Thursday, 24 February 2000

John Fowles: The Magus (1966/1977)

Edition: Vintage, 1997
Review number: 444

This strange and compelling novel was one that Fowles only felt that he could pass to his publisher after he had already gained a measure of success as a writer. Even then, it was revised before its reissue just over a decade later, and the introduction to the new edition is still apologetic about its self indulgence and what it describes as its adolescent nature.

The story is about Nicholas Urfe, teaching English for a year in the Byron School on the Greek island of Phraxos, an imitation of a British public school based on one in which Fowles taught on Spetsai. There he meets reclusive millionaire Maurice Conchis, and becomes involved in a strange psychological game; nothing is quite what it seems, each new revelation by Conchis turning out to be another stimulus to his experimental subject Urfe.

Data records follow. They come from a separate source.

| formula | space group | case | functional | remark | result |
|---|---|---|---|---|---|
| cubic CrCo3 | Pm-3m | - | ML-r2SCAN | - | imaginary part of the interband dielectric function at 1 eV 42.0 |
| tetragonal Al3YCu2O8 | P42/mbc | - | ML-r2SCAN | - | separation between the lowest conduction band and the next one of the same spin 0.01 eV |
| Al14Ag3Ge4 | I4/mmm | - | ML-r2SCAN | - | imaginary part of the interband dielectric function at 1 eV 56 |
| ScAlAuIn | F-43m | - | ML-r2SCAN | - | volumetric mass density 8.29 g/cm^3 |
| P21/c Ba3P14(010) on top of P-4m2 InGaP2(100) [zincblende (110)] | - | - | ML-r2SCAN+rVV10 | - | shortest interfacial contact distance 2.45 Å |
| Zr3TiBi2 | Immm | - | ML-r2SCAN | - | ε_1 at 633 nm 3.3 |
| interface between Ni(111) and Al2SiO5(001) | - | - | ML-r2SCAN+rVV10 | this method failed a lab check | W_ad (capped at 2γ_metal) 1.14 J/m² |
| tetragonal Ni5GaP | P4/mmm | - | ML-r2SCAN | - | reflectance at 450 nm 54.4 % |
| rhombohedral CaTi(SO4)3 | R3c | - | ML-r2SCAN | - | electron effective mass along c 5.8 m₀ |
| triclinic C6H12N2O7P2 | P-1 | - | ML-r2SCAN | - | electron-polaron binding energy E_b 277 meV |
| tetragonal MgNi3Cr8O16 | P-4m2 | calculated at 300 K | ML-r2SCAN+U | - | κ_L at 100 nm grain size 11.2 W/m·K |
| monoclinic La11Co4Ge6 | C2/m | - | ML-r2SCAN | - | imaginary part of the interband dielectric function at 2 eV 19.3 |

The major strengths of The Magus are its sense of atmosphere, and the background, as strong and understated as the best of Lawrence Durrell. (The feeling of the books is decidedly reminiscent of the Avignon Quintet.) The Greek setting and an interest in the esoteric are part of the reason for this, but the style itself is also similar.

Each revelation about Conchis' activities is interesting, for all the ingenious ways in which it unsettles our earlier ideas about the truth behind what he is doing. As well as being the point of the novel (leading us to question both the reality of our own lives and the relationship between a work of fiction and reality), it ends up being its major weakness. It goes beyond the unsettling and trivialises itself. The constant pulling out of the rug from under the reader's feet is the principal way in which Fowles' self-indulgence is manifested.

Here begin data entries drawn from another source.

Estimates, from a fitted model

# ML-estimated shear modulus G [GPa]
CaLiF3 | 44.1
Mo5BeB2 (I4/mcm) | 158
FeCr(BO3)2 | 98
TaVPt | 98
Cr2AlN | 103
Al8Ge3N4 | 63
KSrF3 | 22.8
InN3O9 (I-43d) | 8.3
Ce2Mg3Cu9As7 | 39.4
Bi5Pd2 | 16.3
BiO | 29.5
Ca0.12Mn2.43Al1.98Fe0.47Ge0.45Si2.55O12 | 94
Be3N4 | 99
YbLiGe2O6 | 51
BaH2S2 | 10.4
Bi3Se2PO11 | 26.9
Rb3Li3Cr3W2O18 | 15.0
Y7N8 | 119
MgNi2Sb2Mo | 57
Mg0.982Mo0.018O2Na2 | 41.9
Gd3Ge13Ni4 (Pm-3n) | 55
Rh0.95S0.05C0.98 | 94
Zr2AlN | 99
Mg2.85Mn0.15Sb2 | 17.1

Connected with this is a lack of motivation for the way in which Conchis behaves. As we can never be sure we know the truth about what he is trying to do, it is quite difficult to impute any specific reason for it. However, Fowles doesn't even make a serious attempt to provide one, and this contributes another important flaw.

Yet the novel draws you in, and you want to try to see what is really going on. It is immensely clever and it is easy to see both why Fowles wanted to publish it and why he didn't do so until he already had some measure of success.